Zeolitic Imidazolate Frameworks-Derived Activated Carbon As Electrode Material for Lithium-Sulfur Batteries and Lithium-Ion Batteries

Abstract

Zeolitic imidazolate framework-derived carbon (ZC) material and ZC-sulfur (ZC-S) composite were prepared successfully via a solution method accompanied by facile carbonization and subsequent sulfur impregnation. The ZC and ZC-S materials kept the basic polyhedral morphology of the zeolitic imidazolate framework crystals. Sulfur is homogeneously distributed over and in the ZC porous matrix with a 51.0% sulfur mass content in ZC-S composite. The ZC material exhibits good electrochemical performances in lithium-ion batteries. After 100 cycles at 0.1 A g−1, a reversible discharge capacity of 619 mAh g−1 is still retained, which is benefitted by the micro/mesopores and specific surface area of the synthesized ZC material. When integrated into lithium-sulfur batteries as a cathode, the ZC-S composite exhibits stable discharge capacity of 850 mAh g−1 after 100 cycles at 0.1 C (1 C = 1670 mA g−1).
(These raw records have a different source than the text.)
First-principles data

At the r²SCAN+rVV10 level, one iridium atom on free-standing monolayer 1H-MoSe2 with a vacancy of one molybdenum and three of its selenium neighbours (cut from the upper face) (adsorbed from above, 77-atom sheet supercell) shows a HOMO level, with the atom-side vacuum level as zero of -5.32 eV and a lowest unoccupied level relative to vacuum on the atom side of -4.84 eV.
According to r²SCAN+rVV10, single copper adatom on suspended monolayer GaSe without defects (initial adsorption site, periodic layer of 64 atoms per supercell) has a HOMO level, with the atom-side vacuum level as zero of -4.15 eV and a lowest unoccupied level relative to vacuum on the atom side of -3.81 eV.
According to r²SCAN+rVV10, one magnesium atom on free-standing monolayer 1H-WSe2 with a vacancy of one tungsten and three of its selenium neighbours (cut from the upper face) (adsorbed from above, 77-atom sheet supercell) has a HOMO level, with the atom-side vacuum level as zero of -5.19 eV and a lowest unoccupied level relative to vacuum on the atom side of -4.62 eV.
At the r²SCAN+rVV10 level, one Na atom on a free-standing 1H-MoTe2 sheet with an O impurity on one Te site of the upper surface (adsorbed from above, 63-atom sheet supercell) shows a HOMO level, with the atom-side vacuum level as zero of -3.98 eV and a lowest unoccupied level relative to vacuum on the atom side of -3.57 eV.
According to r²SCAN+rVV10, Au single atom + V_S(top) + V_S(bottom), same column, in free-standing 1H-MoS2 monolayer (initial adsorption site, periodic layer of 79 atoms per supercell) has a HOMO level, with the atom-side vacuum level as zero of -5.10 eV and a lowest unoccupied level relative to vacuum on the atom side of -4.57 eV.
At the HSE06+rVV10 on r²SCAN+rVV10 geometries level, a single Cu atom on a free-standing 1H-MoS2 sheet one layer thick, with one S vacancy on its upper face, stretched 6% biaxially (adsorbed from above, 80-atom sheet supercell) shows a HOMO level, with the atom-side vacuum level as zero of -6.00 eV and a lowest unoccupied level relative to vacuum on the atom side of -5.22 eV.
According to r²SCAN+rVV10, one Ga atom on suspended single-layer h-BN with a double vacancy (initial adsorption site, periodic layer of 70 atoms per supercell) has a HOMO level, with the atom-side vacuum level as zero of -4.27 eV and a lowest unoccupied level relative to vacuum on the atom side of -2.79 eV.
At the r²SCAN+rVV10 level, one Fe atom on free-standing monolayer 1H-MoS2 with a vacancy of one Mo and three of its S neighbours (cut from the upper face) (where it lands from above, in a periodic sheet of 77 atoms) shows a HOMO level, with the atom-side vacuum level as zero of -5.89 eV and a lowest unoccupied level relative to vacuum on the atom side of -5.58 eV.
According to HSE06+rVV10 on r²SCAN+rVV10 geometries, single Ir atom on free-standing ML 1H-WS2 with a pair of nearest-neighbour vacant S columns (initial adsorption site, periodic layer of 77 atoms per supercell) has a HOMO level, with the atom-side vacuum level as zero of -5.71 eV and a lowest unoccupied level relative to vacuum on the atom side of -4.75 eV.
At the r²SCAN+rVV10 level, one Ti atom on free-standing monolayer 1H-MoSe2 with one Se vacancy in the upper face (where it lands from above, in a periodic sheet of 80 atoms) shows a HOMO level, with the atom-side vacuum level as zero of -5.25 eV and a lowest unoccupied level relative to vacuum on the atom side of -3.85 eV.
At the r²SCAN+rVV10 level, one Mn atom on free-standing monolayer 1H-MoSe2 with one Se vacancy in the upper face (where it lands from above, in a periodic sheet of 80 atoms) shows a HOMO level, with the atom-side vacuum level as zero of -5.34 eV and a lowest unoccupied level relative to vacuum on the atom side of -4.11 eV.
At the r²SCAN+rVV10 level, one Mo atom on free-standing monolayer 1H-MoSe2 with two neighbouring empty Se columns (where it lands, in a periodic sheet of 77 atoms) shows a HOMO level, with the atom-side vacuum level as zero of -5.08 eV and a lowest unoccupied level relative to vacuum on the atom side of -4.66 eV.
At the HSE06+rVV10 on r²SCAN+rVV10 geometries level, one Pb atom on suspended single-layer 1H-MoS2 with a pair of neighbouring V_S in the upper face (adsorbed from above, 79-atom sheet supercell) shows a HOMO level, with the atom-side vacuum level as zero of -5.77 eV and a lowest unoccupied level relative to vacuum on the atom side of -4.77 eV.
At the r²SCAN+rVV10 level, one Pd atom on free-standing pristine monolayer GaS (where it lands, in a periodic sheet of 64 atoms) shows a HOMO level, with the atom-side vacuum level as zero of -5.61 eV and a lowest unoccupied level relative to vacuum on the atom side of -3.57 eV.
According to r²SCAN+rVV10, one palladium atom on a free-standing, defect-free hexagonal BN monolayer (initial adsorption site, periodic layer of 72 atoms per supercell) has a HOMO level, with the atom-side vacuum level as zero of -4.64 eV and a lowest unoccupied level relative to vacuum on the atom side of -2.43 eV.
At the HSE06+rVV10 on r²SCAN+rVV10 geometries level, one Cr adatom on free-standing monolayer h-BN with a Stone-Wales defect (adsorbed from above, 72-atom sheet supercell) (remark: the atom heals the defect) shows a HOMO level, with the atom-side vacuum level as zero of -4.06 eV and a lowest unoccupied level relative to vacuum on the atom side of -2.14 eV.
According to r²SCAN+rVV10, single Pt atom on freestanding 1T-HfSe2 monolayer with two Se vacancies at nearest sites on opposite faces (initial adsorption site, periodic layer of 46 atoms per supercell) has a HOMO level, with the atom-side vacuum level as zero of -4.87 eV and a lowest unoccupied level relative to vacuum on the atom side of -4.75 eV.
According to r²SCAN+rVV10, one Al adatom on freestanding perfect h-BN monolayer with the in-plane lattice expanded by 6% biaxially (initial adsorption site, periodic layer of 72 atoms per supercell) has a HOMO level, with the atom-side vacuum level as zero of -3.63 eV and a lowest unoccupied level relative to vacuum on the atom side of -2.57 eV.
According to HSE06+rVV10 on r²SCAN+rVV10 geometries, single K atom on free-standing ML 1H-WS2 with a pair of nearest-neighbour vacant S columns (initial adsorption site, periodic layer of 77 atoms per supercell) has a HOMO level, with the atom-side vacuum level as zero of -4.88 eV and a lowest unoccupied level relative to vacuum on the atom side of -3.95 eV.
At the HSE06+rVV10 on r²SCAN+rVV10 geometries level, one Co atom on free-standing monolayer 1H-WSe2 with two Se vacancies, one in each face and as close as they can be (where it lands, in a periodic sheet of 79 atoms) shows a HOMO level, with the atom-side vacuum level as zero of -5.15 eV and a lowest unoccupied level relative to vacuum on the atom side of -3.84 eV.
According to HSE06+rVV10 on r²SCAN+rVV10 geometries, h-BN monolayer, free-standing, with a 21.8° tilt grain boundary of 5- and 7-membered rings with like-atom B-B bonds, and one Li atom (adsorbed from above, 96-atom sheet supercell) (remark: the cell has a second, opposite boundary) has a HOMO level, with the atom-side vacuum level as zero of -3.05 eV and a lowest unoccupied level relative to vacuum on the atom side of -1.51 eV.
According to HSE06+rVV10 on r²SCAN+rVV10 geometries, free-standing monolayer 1H-WSe2 with O in place of one Se of the upper face (in a periodic sheet of 81 atoms) has a highest filled level relative to the vacuum (upper face) of -5.61 eV and a lowest empty level relative to the vacuum (upper face) of -3.57 eV.
At the r²SCAN+rVV10 level, free-standing monolayer 1H-MoTe2 with two Te vacancies, one in each face and as close as they can be (periodically repeated sheet, 61 atoms in the repeat unit) shows a highest occupied molecular orbital (HOMO) energy with respect to vacuum of -5.10 eV and a LUMO level (vacuum level = 0) of -4.03 eV.
According to r²SCAN+rVV10, one Ru atom on free-standing monolayer GaS with one S vacancy in the upper face (where it lands from above, in a periodic sheet of 63 atoms) has a HOMO level, with the atom-side vacuum level as zero of -5.94 eV and a lowest unoccupied level relative to vacuum on the atom side of -4.54 eV.
According to HSE06+rVV10 on r²SCAN+rVV10 geometries, one Pt atom on free-standing monolayer 1H-MoSe2 with O in place of one Se of the upper face (where it lands from above, in a periodic sheet of 81 atoms) has a HOMO level, with the atom-side vacuum level as zero of -5.66 eV and a lowest unoccupied level relative to vacuum on the atom side of -3.85 eV.
According to HSE06+rVV10 on r²SCAN+rVV10 geometries, one Bi atom on free-standing monolayer 1H-WSe2 with two neighbouring Se vacancies in the upper face (where it lands from above, in a periodic sheet of 79 atoms) has a HOMO level, with the atom-side vacuum level as zero of -5.45 eV and a lowest unoccupied level relative to vacuum on the atom side of -4.81 eV.
According to r²SCAN+rVV10, lone Pd atom on a substrate-free pristine 1H-MoTe2 single layer (initial adsorption site, periodic layer of 63 atoms per supercell) has a HOMO level, with the atom-side vacuum level as zero of -4.99 eV and a lowest unoccupied level relative to vacuum on the atom side of -3.83 eV.
According to HSE06+rVV10 on r²SCAN+rVV10 geometries, single Cr atom on freestanding 1T-HfSe2 monolayer with two Se vacancies at nearest sites on opposite faces (initial adsorption site, periodic layer of 46 atoms per supercell) (remark: the spin state depends on the k-mesh) has a HOMO level, with the atom-side vacuum level as zero of -4.80 eV and a lowest unoccupied level relative to vacuum on the atom side of -4.53 eV.
At the HSE06+rVV10 on r²SCAN+rVV10 geometries level, single vanadium adatom on suspended monolayer GaSe without defects (initial adsorption site, periodic layer of 64 atoms per supercell) shows a HOMO level, with the atom-side vacuum level as zero of -3.74 eV and a lowest unoccupied level relative to vacuum on the atom side of -3.28 eV.
According to HSE06+rVV10 on r²SCAN+rVV10 geometries, single Sb atom on freestanding 1T-HfSe2 monolayer with one Se vacancy in the top Se layer (adsorbed from above, 47-atom sheet supercell) (remark: the spin state depends on the k-mesh) has a HOMO level, with the atom-side vacuum level as zero of -5.73 eV and a lowest unoccupied level relative to vacuum on the atom side of -5.18 eV.
According to HSE06+rVV10 on r²SCAN+rVV10 geometries, one Ga atom on free-standing pristine monolayer InSe (where it lands, in a periodic sheet of 64 atoms) (remark: the spin state depends on the k-mesh) has a HOMO level, with the atom-side vacuum level as zero of -3.94 eV and a lowest unoccupied level relative to vacuum on the atom side of -3.80 eV.
According to HSE06+rVV10 on r²SCAN+rVV10 geometries, one Cs atom on free-standing monolayer 1H-MoS2 with one S vacancy in the upper face (where it lands from above, in a periodic sheet of 80 atoms) has a HOMO level, with the atom-side vacuum level as zero of -4.87 eV and a lowest unoccupied level relative to vacuum on the atom side of -3.65 eV.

The increased electrochemical properties of the ZC-S electrode compared to the pristine S electrode may be attributed to the advantageous effects of the ZC porous matrix, which serve as a conductive frame promoting electron and lithium ion transportation and provide abundant active sites to increase electrochemical activity and ensnare soluble polysulfides efficiently.